Mary K. Carroll ’86, the Dwane W. Crichton Professor of Chemistry at Union College, has been elected as 2023 president-elect of the American Chemical Society, the world’s largest scientific society with 151,000 members in 140 countries.
Carroll, an analytical chemist, joined Union in 1992, the first alumna hired as a tenure-track member of Union’s faculty.
She will serve as president of the society in 2024 and immediate past president in 2025; she will also serve on the board of directors from 2023 through 2025.
“Professor Carroll has been a leader in research; mentoring of students; promotion of women in STEM; and advocacy for the teacher-scholar model across liberal arts, engineering, and computer science that is core to Union College,” said President David R. Harris. "I am proud that the ACS membership has elected Mary Carroll, Union College professor and alumna, as its next president.”
“Mary’s elevation to this position of prominence is most fitting and comes as no surprise to her colleagues and students at Union,” said Michele Angrist, the Stephen J. and Diane K. Ciesinski Dean of the Faculty and Vice President for Academic Affairs. “For decades, Mary has been a devoted and distinguished teacher-scholar, advancing the frontiers of knowledge while providing world-class learning experiences for students. All the while, she has served in a series of key leadership roles at Union over the course of her career. We are thrilled for her.”
“I feel honored and really pleased,” Carroll said in the ACS announcement on Oct. 26, 2022. “I look forward to promoting ACS activities that are going to yield maximum results for the members and for society at large. And I’m also eager to have the opportunity to work with other ACS member volunteers from all different levels.
“At this difficult time, it is critically important that scientists contribute to society as a whole via research, education, advocacy and outreach activities,” she said. “I am truly honored to be ACS president-elect.”
Working on behalf of ACS, Carroll said she intends to focus on supporting the dissemination of research, communicating science to the public, encouraging outreach and increasing diversity.
View the ACS announcement about Prof. Carroll’s election.
Carroll co-directs the College’s Aerogel Lab, a highly productive, cross-disciplinary group of students and faculty in chemistry, mechanical engineering and other STEM fields. The lab investigates catalytic aerogels for automotive pollution mitigation and the use of aerogels for sustainable building applications. The Aerogel Lab has been supported by a number of grants from the National Science Foundation. Carroll and her colleagues hold three patents, including two for their aerogel manufacturing process. Since 2001, more than 160 undergraduate students have participated in aerogel research at Union.
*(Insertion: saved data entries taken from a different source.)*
Calculated properties

crystal & space group & case & expt. & functional & result \\
\hline
Gd$_{8}$MnAl$_{7}$O$_{24}$ & P$\bar{1}$ & - & - & r2SCAN meta-GGA & shear modulus 95 GPa; Young's modulus 246 GPa \\
Eu$_{4}$Bi$_{2}$O & I4/mmm & - & - & r2SCAN meta-GGA & volume 29.6 Å³/atom \\
Ag7Cr8Hf8SnS32 & Fmm2 & (001) surface & - & r2SCAN meta-GGA & surface energy 0.58 J/m2 \\
Ni$_{2}$MnTe$_{3}$ & Pmmn & - & - & r²SCAN+rVV10 & density 6.98 g/cm³; energy above competing phases 94 meV/atom; cohesive energy 3.67 eV/atom; states at Fermi level 0.61 per eV per atom \\
Pb$_{27}$TiSn$_{8}$Te$_{36}$ & Pmm2 & - & - & r²SCAN+rVV10 & largest atomic moment 1.66 μB; magnetisation 0.01 T; lead of parallel spins over the best other order 5 meV per magnetic atom \\
Nd$_{2}$PdTe$_{3}$ & Pnma & - & - & r²SCAN+rVV10 & formation energy -1.48 eV/atom \\
monoclinic hafnium oxide & P2$_{1}$/c & - & formation enthalpy = -1113 kJ/mol, or -3.8457 eV/atom (monoclinic, 298 K) & HSE06 hybrid DFT & formation energy -3.64 eV/atom \\
W$_{2}$B$_{3}$ & Imm2 & - & - & r2SCAN meta-GGA & bulk modulus 342 GPa \\
SrPd$_{2}$Tl$_{2}$(0 1 1) surface & Pnma & - & - & r2SCAN meta-GGA & surface energy 0.69 J/m2 \\
Li3AlSiO5 & Pna21 & - & volume = 9.91 Å³/atom (296 K, diffraction) & r2SCAN meta-GGA & volume 9.9 Å³/atom \\
MoSb3C8N8H20F24 & P1 & - & - & HSE06 hybrid DFT & computed least direct gap 2.31 eV \\
ThPt2Zn4 & I4/mmm & (101) surface & - & r2SCAN meta-GGA & surface energy 0.84 J/m2 \\
BaCuSn$_{3}$ & I4mm & - & - & r²SCAN+rVV10 & bulk modulus 56 GPa \\
Ni$_{5}$SbSe$_{2}$ & I4/mmm & spin-unpolarized & - & r²SCAN+rVV10 & formation energy -0.26 eV/atom \\
KAsSe$_{2}$ & Cc & - & - & r²SCAN+rVV10 & energy of the cheapest swap of two unlike atoms 0.51 eV \\
Y6Ga3O2 & I4/mmm & (001) surface & - & r²SCAN+rVV10 & surface energy 0.99 J/m2 \\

* K3FeSe3 in P21/c: r²SCAN site-averaged Fe spin moment (incl. induced contributions) 4.67 Bohr magnetons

[HSE06 on r2SCAN geometries] amorphous InGaZnO4, O atom (bonded to 4 Zn; 2.98 Å from the defect) at an O vacancy holding two H (charge +2; as one H on metal and a hydroxyl; the missing O was bonded to 3 In and 1 Zn; nearest metals In at 2.0 Å, In at 2.3 Å, In at 2.4 Å, Zn at 2.4 Å and Zn at 3.0 Å) (remark: such values missed their lab check; a learned potential made the glass): oxygen-17 quadrupolar coupling C_Q = 3.69 MHz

When Sc3Hf2N4 (R-3m) (-1% uniaxial strain along [0001]) is calculated with r²SCAN, the lattice constant a is 3.203 Å, the unit cell dimension c is 38.98 Å, the ρ_calc is 7.881 g cm⁻³, the ⟨dNN⟩ is 2.238 Å, the min. Sc–1NN distance is 2.221 Å and the d_max from Sc to its first coordination shell is 2.258 Å.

{"formula": "CH₂CC(ads) → CH₂C(ads) + C(ads) on Ru(0001)", "xc": "harmonic transition-state theory on RPBE//rev-vdW-DF2", "200 °C forward rate constant, log10(k/s⁻¹)": 2.1, "300 °C forward rate constant, log10(k/s⁻¹)": 4.0, "400 °C forward rate constant, log10(k/s⁻¹)": 5.3, "300 °C reverse rate constant per site at unit coverages, log10(k/s⁻¹)": -0.3}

When Gd2MnAlO6 in #148 (at 8 GPa) is calculated with PET-OMat-S (machine-learned potential), the cell volume per atom is 10.7 Å^3/atom.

Lu1 O3 Y1 (P3m1, no. 156) by MACE-MPA-0 (machine-learned potential) -> bulk modulus 155 GPa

Simulation summary

trigonal ThCaI6 (P-31c, trigonal)
functional: hybrid DFT (HSE06)
calculated electronic band gap: 3.88 eV

CrTa2O6 (P21/c)
functional: r2SCAN+U
calculated min. direct gap: 0.65 eV

monoclinic Ir3TlS5 (C2/m, monoclinic)
functional: r2SCAN+rVV10
G-modulus: 35 GPa
Young modulus: 91 GPa

orthorhombic IrCaO3 (Cmcm, orthorhombic)
functional: DFT (r2SCAN)
current spin polarization along the optimal direction: 0.0 %
maximal altermagnetic spin-splitting energy: 0.00 eV
average altermagnetic spin splitting: 0.000 eV
energy by which the lowest altermagnetic ordering is favored over its best non-AM competitor: -28.2 meV per magnetic atom

cubic GeSiF8 (P-43m, cubic)
functional: r2SCAN+D4
density: 2.78 g/cm³

orthorhombic CuLuPbS3 (Cmcm, orthorhombic), gap: HSE06, wavelength: 589, thickness: 500
functional: r2SCAN+rVV10
calculated Kane energy at the minimum direct band gap: 0.76 eV

cubic AlLi3F6 (Fm-3m, cubic)
functional: PBE0
calculated electronic band gap: 9.64 eV

rhombohedral Ba2SbI (R-3m, rhombohedral)
functional: DFT (PBE)
V/N: 46.8 Å3/atom

tetragonal MnF4 (I41md, tetragonal)
functional: DFT (PBE)
density: 3.55 g/cm³
formation energy ΔE_cp relative to the most competing phases: 8 meV per atom
energy of cohesion: 3.96 eV per atom

cubic MgSiF6 (Fm-3m, cubic)
functional: hybrid DFT (HSE06)
calculated min. direct gap: 9.97 eV
density: 2.80 g/cm³

tetragonal Pt2EuH6 (P4/mmm, tetragonal)
functional: DFT (r2SCAN)
G-modulus: 40 GPa
Young modulus: 107 GPa

orthorhombic ThCs2F6 (Imm2, orthorhombic)
functional: hybrid DFT (HSE06)
calculated electronic band gap: 7.52 eV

First-principles data

1. MgPd6GaB (F-43m): r²SCAN ρ_calc 9.60 g/cm3, E_coh per atom 4.47 eV per atom, D(EF) 0.115 per eV per atom
2. Mg2Pd5Pb (P4/mmm): r²SCAN ρ_calc 9.98 g/cm3, E_coh per atom 3.81 eV per atom, D(EF) 0.26 per eV per atom
3. orthorhombic SrPtAl (Pnma, orthorhombic): r²SCAN ρ_calc 7.55 g/cm3, energy relative to competing phases 56 meV atom⁻¹, E_coh per atom 4.58 eV per atom, D(EF) 0.49 per eV per atom
4. monoclinic Cs2AuF (P2_1/m, monoclinic): r2SCAN+rVV10 ρ_calc 5.71 g/cm3, energy relative to competing phases 85 meV atom⁻¹, E_coh per atom 3.10 eV per atom
5. triclinic Bi4Re2O13 (P-1, triclinic): r2SCAN+rVV10 ρ_calc 8.10 g/cm3, energy relative to competing phases 2 meV atom⁻¹, E_coh per atom 4.91 eV per atom
6. trigonal TbPd2P2 (P-3m1, trigonal): r²SCAN ρ_calc 8.05 g/cm3, energy relative to competing phases 42 meV atom⁻¹, D(EF) 0.50 per eV per atom
7. CaCu2CdZn2 (Cmmm): r²SCAN ρ_calc 6.53 g/cm3, E_coh per atom 2.52 eV per atom, D(EF) 0.424 per eV per atom
8. Cs3CuGe4 (Pmmn): r²SCAN ρ_calc 4.38 g/cm3, energy relative to competing phases -24 meV atom⁻¹, E_coh per atom 2.94 eV per atom
9. cubic Ti3In (Pm-3n, cubic): PBEsol ρ_calc 6.18 g/cm3, D(EF) 1.19 per eV per atom
10. trigonal Ra2BaF6 (P-3m1, trigonal): r²SCAN ρ_calc 6.15 g/cm3, energy relative to competing phases 3 meV atom⁻¹, E_coh per atom 5.24 eV per atom
11. tetragonal ZrBe2Ge2 (I4/mmm, tetragonal): PBE ρ_calc 5.78 g/cm3, energy relative to competing phases 308 meV atom⁻¹, E_coh per atom 4.32 eV per atom, D(EF) 0.29 per eV per atom
12. zircon-type erbium orthovanadate: r²SCAN ρ_calc 6.04 g/cm3, energy relative to competing phases -160 meV atom⁻¹
13. hexagonal nickel hydride (P6_3/mmc, hexagonal): r²SCAN ρ_calc 7.97 g/cm3, energy relative to competing phases 15 meV atom⁻¹, E_coh per atom 3.49 eV per atom, D(EF) 0.39 per eV per atom
14. tetragonal KMgSb (P4/nmm, tetragonal): r2SCAN+rVV10 ρ_calc 3.27 g/cm3, energy relative to competing phases -128 meV atom⁻¹, E_coh per atom 2.59 eV per atom
15. orthorhombic Th2PoO6 (Imm2, orthorhombic): PBEsol ρ_calc 10.08 g/cm3
16. tetragonal CdInGaSe4 (I-4, tetragonal): r²SCAN ρ_calc 5.29 g/cm3, E_coh per atom 3.09 eV per atom
17. monazite-type LaAsO4 (P21/c): r²SCAN ρ_calc 5.53 g/cm3, energy relative to competing phases -186 meV atom⁻¹, E_coh per atom 5.64 eV per atom
18. tetragonal RaIF (P4/nmm, tetragonal): r²SCAN ρ_calc 6.56 g/cm3, energy relative to competing phases -70 meV atom⁻¹, E_coh per atom 4.34 eV per atom
19. monoclinic potassium tetratitanate (C2/m, monoclinic): r²SCAN ρ_calc 3.44 g/cm3, energy relative to competing phases 0 meV atom⁻¹, E_coh per atom 6.18 eV per atom
20. NaMo6Se8 (R-3): r²SCAN ρ_calc 6.36 g/cm3, energy relative to competing phases 20 meV atom⁻¹, E_coh per atom 4.38 eV per atom, D(EF) 0.59 per eV per atom
21. monoclinic Na2MgGeO4 (Pc, monoclinic): r²SCAN ρ_calc 3.22 g/cm3, energy relative to competing phases -6 meV atom⁻¹, E_coh per atom 4.60 eV per atom
22. orthorhombic K2AgSb (Cmcm, orthorhombic): r2SCAN+rVV10 ρ_calc 3.83 g/cm3, energy relative to competing phases -25 meV atom⁻¹, E_coh per atom 2.43 eV per atom
23. rhombohedral Na3LiPb (R3m, rhombohedral): r2SCAN+rVV10 ρ_calc 3.59 g/cm3, E_coh per atom 1.82 eV per atom, D(EF) 0.226 per eV per atom
24. hexagonal Mo2Ga2C (P6_3/mmc, hexagonal): r²SCAN ρ_calc 7.89 g/cm3, energy relative to competing phases 22 meV atom⁻¹, E_coh per atom 5.06 eV per atom, D(EF) 0.35 per eV per atom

We ran GLLB-SC on Cs2SrMg2S4 (C2/m) ((001) plane strained biaxially by +1.6%) and found that its computed smallest valence-to-conduction band gap at the same k-point is 5.582 eV. When Hf3Ag (P4/mmm) is calculated with HSE06 hybrid DFT (remark: without LO-TO splitting), the highest phonon wavenumber at q = 0 (without LO–TO splitting) is 150 cm⁻¹. When CdGeN2 (I-4m2) is calculated with r2SCAN meta-GGA, the formation energy per atom is 0.8 eV per atom. When ordered Ba0.5Sr0.5As (P-6m2) is calculated with DFT-LDA, the formation energy per atom is -1.1 eV per atom. When MgAl2SeS2Te (P1) is calculated with DFT (PBEsol), the m_e* is 0.37 m_e. When ordered Pb2CdSe2.5Te0.5 (P-3m1) ((0001) plane strained biaxially by +1.5%) is calculated with DSH, the computed smallest valence-to-conduction band gap at the same k-point is 0.730 eV. When WNb2C3 (Amm2) (constrained to the WMo2C3 lattice) is calculated with mBEEF, the near-Fermi-level density of states (DOS, window half-width ≈ 0.2 eV) is 0.533 states/eV per atom. We ran DFT (PBEsol) on CaGa2S2Te2 (C2) and found that its volume is 28 Å3/atom. When TiBiTe2 (P-6m2) is calculated with HSE06 hybrid DFT (remark: without LO-TO splitting), the highest phonon wavenumber at q = 0 (without LO–TO splitting) is 310 cm⁻¹. We ran rMS-RPBEl on Cu3AuIn8 (Pm-3m) and found that its near-Fermi-level density of states (DOS, window half-width ≈ 0.4 eV) is 0.318 states/eV per atom. We ran DFT (PBEsol) on Li4AgI5 (R3m) and found that its formation energy per atom is -1.2 eV per atom. When double perovskite LiLa2RuO6 is calculated with PBEsol+DMFT (remark: not the ground state), the maximum long-time d-shell magnetic moment in the paramagnetic phase is 2.312 μB and the instantaneous d-shell moment (maximum over sites) is 2.634 μB. We ran PBEsol+SOC on VSe (P-6m2) and found that its near-Fermi-level density of states (DOS, window half-width ≈ 0.2 eV) is 0.862 states/eV per atom and its avg. Fermi velocity v_F is 3.083 10⁵ m/s. When SnGeSi (C2/m) is calculated with HSE12+SOC, the computed band gap is 0.6 eV. We ran r2SCAN meta-GGA on InGaAl4As6 (P3m1) (remark: without LO-TO splitting) and found that its highest phonon wavenumber at q = 0 (without LO–TO splitting) is 382 cm⁻¹. When Ca2RuPtO6 (C2/m) is calculated with LDA (VWN), the near-Fermi-level density of states (DOS, window half-width ≈ 0.4 eV) is 0.388 states/eV per atom, the spin polarization near the Fermi level is -4.89 % and the largest local magnetic moment (spin contribution) is 0.870 μB.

[HSE06 on r2SCAN geometries] low-density amorphous InGaZnO4 (5.24 g/cm³), O atom (bonded to 2 Ga and 1 Zn; 2.60 Å from the defect) at interstitial H (charge -1; as H on metal; nearest metals Ga at 1.6 Å, Zn at 1.8 Å, Ga at 3.0 Å, Zn at 3.2 Å and Ga at 3.3 Å) (remark: such values missed their lab check; a learned potential made the glass; usually not the lowest form at this charge): electric quadrupole coupling constant C_Q of the O-17 nucleus = -4.19 MHz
Simulation summary

- Co3 Pd2 V1 (space group C2/m, #12): PBEsol (remark: doubtful) volume per atom 12 A^3/atom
Simulation summary

Lu0.65Bi0.35VO4 (space group I41/a), random alloy / r2SCAN / ΔE_mix 5.6 meV atom⁻¹ / symmetric Margules parameter W 0.146 eV per shared site / crystallographic density Dx 7.09 g/cm³ / unit-cell volume increase over the Vegard value 0.0 %
IrF3 (10-11) (space group R-3c), a half-occupied layer of Ir termination above F / r2SCAN / E_surf 1.3 J/m^2
Ga2InAs3 (space group Cc), H(i) defect, in the growth that favours it most / r2SCAN+rVV10 with HSE06 band edges / energy of formation for net charge +1 with the electron chemical potential at the VBM 1.33 eV / energy of formation for net charge -1 with the electron chemical potential at the VBM 2.91 eV
Re2NiO8 (11-1) (space group C2/m), O termination above O and O / r2SCAN+U+rVV10 / position of filled surface states above the valence band edge 0.11 eV / mean in-plane tensile surface stress -0.1 N/m
Ba3BiO6 (space group P21/c), (010) surface, ending in O over O and BaO / r2SCAN / E_surf 0.5 J/m^2
Zr2Au (space group I4/mmm), (001) surface, ending in half a plane of Au over Zr / r2SCAN / mean in-plane tensile surface stress 2.1 N/m
Th2S5 (space group Pbcn), V(Th) defect / r2SCAN with HSE06 band edges (remark: further charges may be stable) / (2+/0) charge transition level above the VBM 0.24 eV / (2+/0) charge transition level below the CBM 2.50 eV / (0/−) charge transition level above the VBM 0.87 eV / (0/−) charge transition level below the CBM 1.86 eV / (−/4−) charge transition level above the VBM 0.88 eV / (−/4−) charge transition level below the CBM 1.86 eV
IrPS (space group P213), Br on S's site, in the growth that favours it most / r2SCAN with HSE06 band edges (remark: further charges may be stable) / energy of defect formation with the Fermi level at the gap centre 2.02 eV
Al3GaAs4 (space group P-43m), O(As) defect / HSE06 (remark: further charges may be stable) / (+/−) charge transition level above the VBM 1.36 eV / (+/−) charge transition level below the CBM 0.54 eV
Na2GeTeO6 (10-11) (space group P-31c), O termination above Na, from the bulk band edges / r2SCAN / CBM depth below vacuum 3.4 eV
AuAsO4 (space group C2/c), O(i) defect / r2SCAN with HSE06 band edges (remark: further charges may be stable) / (+/0) charge transition level above the VBM 1.03 eV / (+/0) charge transition level below the CBM 2.69 eV / (0/−) charge transition level above the VBM 2.88 eV / (0/−) charge transition level below the CBM 0.84 eV
InGaZnO4 (space group P2/m), Al on Ga's site next to interstitial H, an ordered alloy / HSE06 / E_bind for Fermi level at the valence band maximum (positive if bound) 0.03 eV / E_bind for Fermi level in the middle of the gap (positive if bound) 0.03 eV / E_bind for Fermi level at the conduction band minimum (positive if bound) 0.03 eV / E_bind for neutral pair from neutral constituents (positive if bound) 0.03 eV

Computed values

LAK gives C15 ZrCr2 [Fd-3m] (remark: in the listed cell's axes, as a mean over any domains of the calculated I4_122 structure) an elastic stiffness constant C11 of 154 GPa, an elastic stiffness constant C12 of 46.1 GPa, an elastic stiffness constant C13 of 46.1 GPa, an elastic stiffness constant C33 of 154 GPa, an elastic stiffness constant C44 of 56.0 GPa and an elastic stiffness constant C66 of 56.0 GPa.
First-principles data

BiSbSeTe2 (R3m, rhombohedral), Sb(Se)^{0} defect, 35-atom cell by vdW-DF-cx => theoretical gap between filled and empty levels 0.000 eV
1T-hafnium diselenide, 2D sheet, 1 layer by LDA => theoretical band gap 0.34 eV; vs measured: bulk HfSe2 (P-3m1): band gap 1.31 eV (20 K, transmittance and thermoreflectance)
InGa2Sb3 (P3m1, trigonal) by PBEsol => lowest optical phonon at the zone centre (negative if imaginary) 32.48 cm⁻¹
MnTe (P63/mmc) by PBEsol (remark: not the ground state) => net moment 1.85 μB/atom
xenotime-type lutetium orthophosphate(110), 4.8 Å film by PBEsol => electron affinity 3.19 eV
GaAlN2 (Pmn21), P substituting for N (next to 3 Al and 1 Ga), 1 in 16 by LDA => theoretical widest gap near the Fermi level 2.560 eV, theoretical gap between filled and empty levels 2.560 eV
Ag (Fm-3m) by PBEsol => mean Fermi velocity 14.14 10⁵ m/s
phenacite-type germanium(IV) nitride(0001), 6.1 Å film by LDA => theoretical smallest direct gap 1.177 eV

PBEsol run on ferroelectric LiNbO3 (space group R3c), started as R3c finished: E_f = -2.68 eV/atom; vs experiment: formation enthalpy = -1338 kJ/mol
PBEsol run on ordered Ta₀.₅Nb₀.₅VO₅ (space group Pm) finished: E_f = -2.51 eV/atom
PBE+U run on CaMn2F8 (space group I422) finished: E_f = -3.13 eV/atom
LDA+SOC run on ReWS₃Se (space group P3m1) (remark: doubtful: it includes the strain energy of another functional's geometry) finished: E_f = -0.64 eV/atom
SevenNet-l3i5 (machine-learned potential) run on Al4P3As (space group P-4m2) finished: E_f = -0.61 eV/atom
PBEsol run on ordered Sc₀.₇₅Al₀.₂₅N (space group Pmmm) finished: E_f = -1.81 eV/atom
PBEsol run on Ag₂H₆SeSO₁₀ (space group P1) finished: E_f = -0.93 eV/atom
r2SCAN+rVV10 run on Pb₅C₄Ge (space group R3m) finished: E_f = 1.24 eV/atom
MS2 run on cubic ZrO2 (space group Fm-3m) finished: E_f = -3.61 eV/atom; vs experiment: ZrO2 (phase not stated): formation enthalpy = -1090 kJ/mol (298 K)
MACE-MPA-0+D3(BJ) (machine-learned potential) run on ordered AlP₀.₅As₀.₂₅Sb₀.₂₅ (space group P4̄2m) finished: E_f = -0.37 eV/atom
MACE-MPA-0 (machine-learned potential) run on ordered Hf₀.₈Zr₀.₂O₂ (space group C2/m) finished: E_f = -3.62 eV/atom
LDA run on Ga₄NSb₃ (space group Amm2) (remark: doubtful: it includes the strain energy of another functional's geometry) finished: E_f = 0.04 eV/atom
PBEsol run on Ni₂PtMn (space group C2/m) (remark: doubtful: it includes the strain energy of another functional's geometry) finished: E_f = -0.05 eV/atom
SevenNet-0 (machine-learned potential) run on ZnNb2Se6 (space group P42/mnm) finished: E_f = -0.51 eV/atom
PET-OMAD-S (machine-learned potential) run on ordered ZnS₀.₆Se₀.₂Te₀.₂ (space group C222) finished: E_f = -0.68 eV/atom
PBEsol run on Au4InSn (space group C2) finished: E_f = -0.12 eV/atom
r2SCAN run on ordered Si₀.₅Sn₀.₅ (space group P6₃mc) (remark: doubtful: it includes the strain energy of another functional's geometry) finished: E_f = 0.16 eV/atom
PBE+U run on Mn₄TlSbO₉ (space group C2/m) finished: E_f = -1.67 eV/atom
PBEsol run on InCu₄ (space group P6̄m2) finished: E_f = 0.24 eV/atom
PBE run on cadmium diphosphide (space group I4₁22) (remark: doubtful: it includes the strain energy of another functional's geometry) finished: E_f = -0.11 eV/atom
r2SCAN run on AlInTe₃ (space group P6₃/mmc) (remark: doubtful: it includes the strain energy of another functional's geometry) finished: E_f = -0.29 eV/atom
PBEsol run on CaGeH4 (space group P-6m2) (remark: doubtful: it includes the strain energy of another functional's geometry) finished: E_f = -0.06 eV/atom
PBEsol run on Sn₂RbAsBr₂ (space group P6̄m2) finished: E_f = -0.77 eV/atom
PBEsol run on NbSnC2 (space group P-3m1) finished: E_f = 0.47 eV/atom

{"formula": "TaCo3", "sg": "P6_3/mmc, #194", "case": "pressurized to 5 GPa", "xc": "RPBE", "remark": "doubtful: it includes the strain energy of another functional's geometry", "enthalpy relative to the R-3m phase [meV/atom]": 11.81}
{"formula": "GaSb", "sg": "Pa-3", "case": "at 2 GPa", "xc": "PET-OMAD-S (machine-learned potential)", "enthalpy relative to the R-3m phase [meV/atom]": -146.2}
First-principles data

DFT (r2SCAN) gives platinum replacing titanium (Pt_Ti) (6-fold site) in epsilon-TiO (1 in 18) a lattice constant a of 5.040 Å, a lattice constant c of 2.901 Å, a mean distance from the doped site to its 6 nearest neighbours of 2.342 Å and a change in volume per atom of 2.779 %.
DFT-PBEsol gives indium replacing palladium (In_Pd) (next to 8 Pd and 3 Te) in Pd8GaTe2 [P-1, #2] (1 in 24) a lattice constant a of 4.425 Å, a lattice constant b of 6.794 Å, a lattice constant c of 7.224 Å, a mean distance from the doped site to its 11 nearest neighbours of 2.921 Å and a change in volume per atom of 1.710 %.
DFT (r2SCAN) gives Y4AlSe2 [P2_1/m, #11] a lattice constant a of 4.007 Å, a lattice constant b of 13.81 Å and a lattice constant c of 6.981 Å.
DFT (r2SCAN) predicts that Sr2MgGa3Sn4 [P-4m2] has a lattice constant a of 4.979 Å and a lattice constant c of 10.81 Å.
DFT (r2SCAN) gives Sn substituting for Mg (site 1 of 2) in Mg2ZrFeRh4 [P4/mmm] (1 in 8) a lattice constant a of 4.390 Å, a lattice constant c of 6.281 Å, a mean distance from the doped site to its 8 nearest neighbours of 2.673 Å and a change in volume per atom of 1.090 %.
DFT (r2SCAN) predicts that chlorine replacing nitrogen (Cl_N) (site 2 of 7) in HfZr5TiN7 [Cm, #8] (1 in 21) has a lattice constant a of 5.602 Å, a lattice constant b of 3.233 Å, a lattice constant c of 18.57 Å, a mean distance from the doped site to its 6 nearest neighbours of 2.562 Å and a change in volume per atom of 2.692 %.
DFT (r2SCAN) predicts that beryllium replacing magnesium (Be_Mg) (site 1 of 2) in ordered Mg0.375Cd0.375Zn0.25S [P-4, #81] (1 in 6) has a lattice constant a of 5.633 Å, a lattice constant c of 11.17 Å, a mean distance from the doped site to its 4 nearest neighbours of 2.165 Å and a change in volume per atom of -2.827 %.
r²SCAN+D3(BJ) gives Mg substituting for Si in orthorhombic SiSe2 [Ibam] (1 in 12) a lattice constant a of 5.613 Å, a lattice constant b of 10.16 Å, a lattice constant c of 5.889 Å, a mean distance from the doped site to its 4 nearest neighbours of 2.556 Å and a change in volume per atom of -0.134 %.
First-principles data

crystal, symmetry, case, theory, remark, result
AsPO4, "Pnma, no. 62", -, HSE, -, calculated Eg^dir 6.53 eV
FeGa, "P4/mmm, no. 123", -, r2SCAN+rVV10, -, density ρ 8.19 g/cc; ΔE vs. competing phases 13 meV per atom; cohesive energy (E_coh) 4.09 eV atom⁻¹; density of states at the Fermi energy 0.20 per eV per atom
Ca3HfSi2O9, P21/c, -, r²SCAN, -, density ρ 4.26 g/cc; ΔE vs. competing phases -9 meV per atom; cohesive energy (E_coh) 6.58 eV atom⁻¹
NaBa3O, Amm2, (011) surface, r²SCAN, -, "Ead (intact NH3, r2SCAN) -0.55 eV"
lanthanum borogermanate stillwellite, "P31, no. 144", -, r2SCAN+rVV10, -, density ρ 5.19 g/cc; ΔE vs. competing phases 5 meV per atom; cohesive energy (E_coh) 6.43 eV atom⁻¹
TiCuGa2, P4/mmm, -, r²SCAN, -, mean atomic volume 14.3 Å^3/atom
Cd2ZnTe2S, Cmc21, -, r2SCAN+rVV10, -, mean atomic volume 28.7 Å^3/atom
Li5AlSi2O8, "P21, no. 4", -, HSE, -, calculated Eg^dir 6.57 eV
(0 0 1)-oriented BaNi2Ge surface, "Pmmn, no. 59", -, "RPA, on RPBE's structures", -, RPA adsorption energy of CO -1.20 eV
(1 1 2)-oriented CuGeAsS surface, "I212121, no. 24", -, r²SCAN, may be polar, γ_surf 0.54 J/m²
cesium zirconium chloride, "Fm-3m, no. 225", neutral Cl-site vacancy (VCl), r2SCAN+rVV10, -, change in total supercell magnetisation on introducing a vacancy 0.97 Bohr magnetons
Mn5B6, "Cmmm, no. 65", -, r²SCAN, -, formation energy -0.42 eV atom⁻¹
Computed values

formula & space group & case & method & phonon frequency below which 50% of the heat is carried for a grain size of 100 nm [cm-1] & phonon frequency below which 90% of the heat is carried for a grain size of 100 nm [cm-1] \\
\hline
MgB12C2 & C2/c & at 600 K & r2SCAN meta-GGA & 276 & 599 \\
BaGa$_{4}$Sb$_{2}$O$_{12}$ & I4/m, No. 87 & at T = 300 K & r2SCAN meta-GGA & 90 & 229 \\
Ba$_{3}$Zr$_{2}$O$_{7}$ & I4/mmm, No. 139 & at T = 300 K & r2SCAN meta-GGA & 134 & 307 \\
AlSiAsSe & P3m1, No. 156 & at T = 600 K & r2SCAN+rVV10 & 86 & 136 \\
HfVO$_{4}$ & C2/m, No. 12 & at T = 600 K & r2SCAN+U & 69 & 414 \\
Mg2TeS & R3m & at 300 K & r2SCAN+rVV10 & 66 & 150 \\
KNdTe4 & P4/nbm & at 300 K & r2SCAN+rVV10 & 40 & 85 \\
La$_{3}$AuGeSe$_{7}$ & P6$_{3}$, No. 173 & at T = 600 K & r2SCAN+rVV10 & 32 & 85 \\
Ca$_{3}$MgSn$_{2}$ & Ibam, No. 72 & at T = 600 K & r2SCAN meta-GGA & 49 & 197 \\
TiVO$_{3}$ & R$\bar{3}$, No. 148 & at T = 300 K & r2SCAN+U & 125 & 274 \\
SrCaLaSbO$_{6}$ & Pc, No. 7 & at T = 600 K & r2SCAN meta-GGA & 55 & 167 \\
PtTiO$_{4}$ & I4$_{1}$md, No. 109 & at T = 300 K & r2SCAN meta-GGA & 98 & 212 \\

Carroll and Aerogel Lab co-director Ann Anderson, the Agnes S. MacDonald Professor of Mechanical Engineering, were awarded the 2021 Stillman Prize for Faculty Excellence in Research.
Since 1998, she has served as a councilor of the Eastern New York ACS section. At the national level, she serves on the ACS Committee on Science. She was recognized as an ACS Fellow in 2016.
At Union, she has served as chair of the Faculty Executive Committee and on the College’s Planning & Priorities Committee.
Prof. Carroll earned her bachelor’s degree from Union College and her Ph.D. from Indiana University, Bloomington.
Among her other honors, she was named among 100 Inspiring Women in STEM by INSIGHT into Diversity magazine. She received the Outstanding Service Award from the New York Section of the Society for Applied Spectroscopy; and the Stillman Prize for Outstanding Teaching from Union.
For more on Prof. Carroll, visit her faculty web page.
Founded in 1876 and chartered by the U.S. Congress, the ACS mission is to advance the broader chemistry enterprise and its practitioners for the benefit of Earth and all its people. The organization’s vision is to improve people’s lives through the transforming power of chemistry.